8. Counsel for the Corporation invited our attention to the decision reported in Sharma
v. E.S.I. Corporation 1968-I-LLJ 441 where it was held that any reward paid to an employee would be wages. We do not find any discussion in that decision with reference to the terms of Section 2(22) defining the term ‘wages’. In the light of the decision of the Supreme Court in Braithwaite’s case (supra), as also the decision of this Court in Carborundum Universal case (supra) we are not persuaded to hold that any reward paid voluntarily by an employer as an incentive to its workmen or any other payment of a gratuitous nature otherwise than under the obligation – either statutory or contractual and unrelated to the contract of employment will be wages as defined in the Act. The only exception may perhaps be cases of additional remuneration paid at intervals not exceeding two months. This aspect was emphasised by a Full Bench of the Andhra Pradesh. High Court in E.S.I. Corporation v. A.P. Paper Mills 1978-I-LLJ-469. The Full Bench differed from Bengal Potteries (1973) 47-FJR – 428 and Mysore Kirloskar (supira) and referred with approval the dictum laid down by this Court in Carborandum Universal (supra). The Full Bench decision in A.P. Paper Mills case (supra) was approved later by the Supreme Court in Harihar Poly fibres v Regional Director, E.S.I. Corporation 1984-II-LLJ-475. It is worthwhile extracting the following observations from A.P. Paper Mills case: (supra) 1978-I-LLJ-469 at 477:

The moment you get any additional remuneration other than the remuneration payable under the contract of employment and if this additional remuneration is paid at intervals not exceeding two months, it becomes wages by virtue of the third part of the definition of ‘wages.

In view of the fact that the above observations have now the approval of the Supreme Court in Harihar Poly fibres’, case (supra) we have no hesitation in holding that only such additional remuneration as are paid beyond the terms of the contract and at intervals not exceeding two months, can be wages for ascertaining the quantum of contribution liable under the E.S.I. Act.

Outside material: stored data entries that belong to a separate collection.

Relaxed structures: amorphous SiO2/HfO2 with an oxide layer of 75% Rb and 25% Sn

Each slab has the added oxide between SiO2 below and HfO2 above. Learned potentials melted, quenched and relaxed it. DFT then relaxed only its middle, for up to 12 steps.

A slab (Hf24O103Rb6Si24Sn2), relaxed in r2SCAN:
159
Lattice="10.5 0 0 0 10.5 0 0 0 29" pbc="T T F"
O 0.125 0.099 5.076
O 0.422 7.996 5.133
O 2.744 9.601 5.283
O 8.546 9.056 5.38
O 8.246 1.367 5.5
Si 1.164 9.407 5.542
O 8.871 6.288 5.643
O 7.656 3.997 5.685
Si 9.131 0.048 5.783
Si 9.46 7.758 5.863
O 4.395 0.877 6.233
O 6.388 6.367 6.22
O 4.925 8.612 6.298
Si 7.702 5.45 6.419
Si 7.792 2.586 6.49
Si 3.871 9.848 6.468
O 3.899 6.18 6.94
O 3.931 3.467 7.044
Si 5.206 7.167 6.981
O 6.352 2.299 7.144
O 1.158 9.436 7.153
Si 4.771 2.083 7.276
O 9.299 10.493 7.412
O 9.624 7.905 7.499
O 8.867 2.793 7.701
Si 3.706 4.853 7.876
O 7.91 5.144 8.025
Si 10.282 9.322 7.96
O 3.472 9.816 8.055
O 5.641 7.363 8.546
O 2.251 5.004 8.575
O 4.45 1.598 8.789
Si 8.786 3.986 8.812
O 10.239 4.536 9.191
O 4.648 4.891 9.246
Si 3.961 0.104 9.351
O 10.458 9.369 9.543
Si 1.255 4.529 9.745
O 7.947 3.358 9.98
Si 5.803 8.138 9.962
O 5.042 9.578 9.989
O 1.622 3.03 10.299
O 2.881 0.288 10.517
O 7.448 0.826 10.498
O 7.255 8.621 10.498
O 9.883 1.794 10.807
Si 4.944 5.354 10.791
Si 8.308 2.11 10.923
O 5.229 6.962 10.948
O 1.304 5.477 11.069
Si 10.251 9.005 11.105
O 6.134 4.428 11.333
O 9.731 7.509 11.329
Si 0.726 2.357 11.487
Si 7.528 9.957 11.454
O 1.179 9.194 11.834
O 9.135 9.923 11.826
O 3.817 5.01 11.901
O 8.407 5.453 11.904
Rb 5.005 1.775 12.018
Si 2.306 10.361 12.02
O 1.486 1.258 12.361
O 7.891 2.769 12.364
Si 7.345 4.344 12.405
O 0.278 3.535 12.52
Si 0.946 5.016 12.591
Si 9.14 6.714 12.613
O 6.637 10.198 12.704
O 3.327 10.006 13.142
O 10.466 6.056 13.302
Si 3.722 4.801 13.539
O 2.112 4.931 13.694
O 8.386 7.53 13.76
O 6.989 4.66 13.896
O 4.353 3.442 14.116
Rb 5.515 8.285 14.062
O 4.399 5.897 14.513
Rb 8.195 0.815 14.744
Rb 1.936 7.733 14.745
Rb 3.976 1.073 15.411
Rb 9.321 4.049 15.442
Sn 5.719 4.558 15.464
Sn 8.393 7.476 15.875
O 6.497 2.798 15.992
O 6.901 6.123 16.112
O 10.123 6.554 16.104
O 7.348 9.181 16.051
O 5.133 4.637 17.476
O 5.375 0.741 17.723
O 0.112 0.915 17.821
O 7.876 0.923 17.829
O 2.429 4.352 17.788
O 5.413 7.876 17.845
O 2.563 8.01 17.761
O 2.6 0.921 17.89
O 10.49 4.268 17.853
O 7.986 7.668 17.943
Hf 6.575 2.522 18.002
O 7.703 4.331 18.004
O 0.131 8.082 18.005
Hf 6.6 9.589 18.028
Hf 1.051 6.154 18.058
Hf 6.514 6.126 18.231
Hf 1.237 2.642 18.34
Hf 1.272 9.712 18.366
Hf 4.02 0.864 19.348
O 5.012 2.712 19.329
Hf 3.825 4.441 19.256
Hf 3.922 7.885 19.299
Hf 9.157 0.912 19.401
Hf 9.103 4.347 19.429
Hf 9.237 7.932 19.488
O 4.994 6.087 19.608
O 10.263 6.117 19.559
O 5.058 9.62 19.576
O 10.314 2.615 19.746
O 2.447 6.159 19.708
O 7.792 9.602 19.747
O 7.778 2.573 19.844
O 10.339 9.742 19.797
O 2.536 2.679 19.857
O 7.766 6.114 19.904
O 2.563 9.646 19.868
O 3.665 0.884 21.509
O 8.917 0.885 21.521
O 3.665 4.391 21.514
O 8.916 4.387 21.522
O 3.664 7.883 21.511
O 8.918 7.882 21.521
O 1.138 0.884 21.707
O 6.39 0.885 21.711
O 1.136 4.387 21.701
O 6.391 4.386 21.711
O 1.135 7.881 21.707
O 6.389 7.885 21.713
Hf 2.254 2.636 21.989
Hf 7.507 2.635 22.001
Hf 2.256 6.135 21.994
Hf 7.507 6.137 22.005
Hf 2.253 9.633 21.991
Hf 7.505 9.635 22.003
Hf 4.915 0.884 23.095
Hf 10.172 0.883 23.102
Hf 4.919 4.385 23.099
Hf 10.173 4.384 23.102
Hf 4.915 7.884 23.099
Hf 10.17 7.882 23.105
O 0.82 2.637 23.518
O 3.622 2.636 23.463
O 6.064 2.635 23.523
O 8.877 2.635 23.476
O 0.819 6.13 23.525
O 3.621 6.144 23.472
O 6.063 6.133 23.527
O 8.874 6.14 23.481
O 0.82 9.631 23.524
O 3.622 9.636 23.464
O 6.064 9.635 23.527
O 8.878 9.636 23.474

A slab (Hf24O103Rb6Si24Sn2), relaxed in r2SCAN:
159
Lattice="10.5 0 0 0 10.5 0 0 0 29" pbc="T T F"
O 7.008 1.477 5.1
O 7.602 4.289 5.133
O 7.91 9.407 5.185
O 3.692 1.853 5.3
O 3.615 4.779 5.401
O 8.846 6.849 5.358
O 2.352 7.379 5.476
O 5.194 10.15 5.504
O 0.074 8.82 5.708
Si 6.789 10.482 5.744
O 2.514 9.981 5.802
Si 7.038 2.917 5.87
Si 9.007 8.393 5.911
Si 7.943 5.652 6.005
Si 3.836 0.393 6.054
Si 3.943 3.288 6.055
Si 2.973 6.073 6.223
Si 1.629 8.667 6.196
O 6.534 6.389 6.317
O 5.534 3.272 6.41
O 8.116 2.613 7.036
O 1.665 5.462 6.974
O 4.109 6.675 7.229
O 2.869 3.189 7.284
O 8.678 5.124 7.369
O 6.96 10.434 7.365
O 8.649 8.45 7.509
O 0.127 3.354 7.588
Si 5.672 6.67 7.649
O 3.984 0.674 7.66
Si 1.584 4.051 7.752
O 1.655 8.47 7.823
Si 9.042 3.619 7.884
O 6.181 8.06 8.345
Si 7.398 9.168 8.285
O 5.913 5.393 8.617
Si 3.565 0.224 9.199
O 1.622 4.538 9.335
O 2.008 10.357 9.324
O 0.428 7.039 9.407
Si 1.226 8.788 9.353
O 8.866 3.231 9.46
O 4.399 9.366 9.636
O 7.715 9.733 9.736
O 10.343 9.441 9.951
O 4.362 6.722 10.09
Si 1.061 5.819 10.174
Si 5.729 5.881 10.179
O 4.052 1.262 10.38
O 2.249 8.143 10.494
Si 3.85 8.175 10.555
Si 9.01 9.857 10.678
O 6.923 6.825 10.811
Si 8.566 2.51 10.875
O 9.1 0.961 11.132
O 6.971 2.438 11.119
O 5.473 4.614 11.109
O 1.06 5.609 11.701
O 8.702 8.727 11.863
Si 4.137 1.096 12.033
Si 6.012 3.398 12
O 9.148 3.546 12.021
Si 7.641 7.474 12.128
O 4.199 8.246 12.121
O 5.375 0.035 12.498
O 4.788 2.554 12.579
O 2.813 0.84 12.814
O 8.41 6.198 12.835
Rb 1.426 7.998 13.044
Rb 1.549 3.338 13.145
O 6.555 8.141 13.149
O 6.903 4.047 13.217
Si 8.479 4.562 13.155
Si 5.159 9.056 13.15
Rb 8.548 0.765 14.174
O 9.197 4.349 14.542
O 4.42 9.043 14.559
O 1.494 9.44 15.378
Rb 4.687 1.501 15.471
Rb 6.37 6.086 15.512
O 2.862 6.71 15.521
O 0.273 2.044 15.64
O 6.732 10.35 15.705
Rb 10.018 7.461 15.876
O 0.955 4.922 16.131
Hf 3.226 8.54 16.084
Sn 9.967 3.711 16.379
Hf 1.102 0.467 16.558
O 8.175 3.989 17.189
Hf 2.533 5.538 17.169
O 4.96 8.244 17.191
O 7.798 7.685 17.294
Sn 6.679 9.355 17.323
O 10.056 10.129 17.285
O 2.942 10.38 17.26
O 4.598 5.516 17.437
O 3.086 3.589 17.933
O 2.599 7.446 18.001
O 7.83 0.191 18.41
O 10.355 3.407 18.431
O 10.134 7.212 18.59
O 5.085 0.302 18.716
O 1.241 1.296 18.712
Hf 4.996 4.264 18.937
Hf 4.844 7.31 19.014
O 1.549 5.321 19.089
Hf 9.931 0.041 19.197
O 6.459 2.802 19.17
Hf 8.419 3.692 19.166
O 6.429 5.737 19.155
Hf 8.157 7.214 19.228
Hf 3.017 0.131 19.272
O 6.432 8.482 19.349
Hf 1.738 3.317 19.377
Hf 1.269 7.368 19.55
O 1.173 9.405 19.532
Hf 6.61 0.851 19.73
O 8.922 1.821 19.975
O 3.474 2.061 19.98
O 8.929 5.408 19.988
O 3.956 5.556 19.997
O 3.734 8.808 19.974
O 8.997 8.973 20.035
O 2.351 0.218 21.579
O 7.6 0.201 21.579
O 2.351 3.712 21.573
O 7.601 3.702 21.573
O 2.35 7.22 21.576
O 7.601 7.205 21.577
O 4.88 0.209 21.772
O 10.13 0.211 21.775
O 4.88 3.709 21.769
O 10.13 3.709 21.775
O 4.88 7.212 21.771
O 10.128 7.214 21.776
Hf 3.765 1.96 22.058
Hf 9.016 1.958 22.06
Hf 3.768 5.461 22.054
Hf 9.018 5.458 22.06
Hf 3.763 8.961 22.061
Hf 9.014 8.961 22.063
Hf 1.101 0.214 23.166
Hf 6.349 0.204 23.163
Hf 1.105 3.712 23.161
Hf 6.353 3.704 23.159
Hf 1.103 7.215 23.163
Hf 6.351 7.205 23.162
O 2.398 1.967 23.535
O 7.645 1.953 23.531
O 7.65 5.449 23.532
O 2.401 5.464 23.527
O 7.645 8.95 23.537
O 2.396 8.966 23.536
O 5.204 1.957 23.586
O 10.455 1.964 23.591
O 5.207 5.458 23.583
O 10.46 5.463 23.586
O 5.203 8.957 23.589
O 10.453 8.966 23.592

A slab (Hf24O103Rb6Si24Sn2), relaxed in r2SCAN:
159
Lattice="10.5 0 0 0 10.5 0 0 0 30" pbc="T T F"
O 9.705 2.914 5.534
O 0.666 5.363 5.452
O 2.442 7.147 5.822
O 4.953 0.424 5.893
O 10.183 0.298 5.961
O 7.594 1.298 5.972
O 0.193 8.203 6.058
O 2.316 9.972 6.059
Si 9.18 1.547 6.311
Si 10.303 4.247 6.268
O 4.221 5.457 6.3
Si 0.956 6.766 6.275
O 5.508 2.968 6.428
O 4.506 8.368 6.52
Si 0.749 9.684 6.524
Si 6.073 1.426 6.575
O 6.653 5.391 6.565
Si 3.874 9.891 6.595
O 9.153 5.271 6.726
Si 3.725 6.947 6.758
Si 5.353 4.503 6.945
O 0.578 3.699 7.589
Si 7.882 5.614 7.571
O 9.308 1.839 7.909
O 0.909 6.389 7.875
O 6.154 0.969 8.14
O 7.91 7.113 8.221
O 0.769 9.697 8.157
O 3.804 10.355 8.159
O 3.369 6.848 8.354
O 5.13 4.514 8.566
Si 10.492 2.656 8.684
O 7.689 4.542 8.792
Si 4.909 0.551 9.109
O 1.204 1.643 9.062
Si 2.011 6.292 9.06
Si 0.9 0.103 9.47
Si 6.319 4.601 9.659
O 2.24 4.837 9.77
O 4.27 1.814 9.907
Si 7.637 7.052 9.882
O 9.903 3.377 9.981
O 9.94 0.104 10.201
O 6.33 6.111 10.248
O 1.496 7.237 10.28
O 5.659 10.235 10.262
O 8.955 6.411 10.544
O 7.308 8.438 10.595
O 1.992 10.131 10.57
O 6.219 3.417 10.746
Si 4.882 2.595 11.197
Si 2.42 4.402 11.336
Si 6.677 9.679 11.381
Si 10.152 3.337 11.576
Si 9.574 0.409 11.74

In Harihar Poly fibres’ case, (supra) the Supreme Court considered only payment of recurring additional remunerations called House rent allowance. Night allowance, Heat, Gas and Incentive allowances etc. as wages. The Supreme Court accepted the finding of the Full Bench of A.P. High Court in A.P. Paper Mills case (supra) as correct with specific reference to the last part of the definition of wages under Section 2(22) of the Act and that too with reference to additional monthly payments. In this view, additional remuneration even beyond the terms of the contract of employment can be treated as wages only if such remuneration is paid at intervals of not more than two months. Gratuitous payment effected once in an year cannot fall within the definition of wages under Section 2(22) of the Act. The contentions urged by the appellant Corporation cannot, therefore, be accepted.

9. In the result, the appeal is hereby allowed. The parties will suffer their respective costs.

10. Issue photo copies of this judgment to counsel on both sides on usual terms.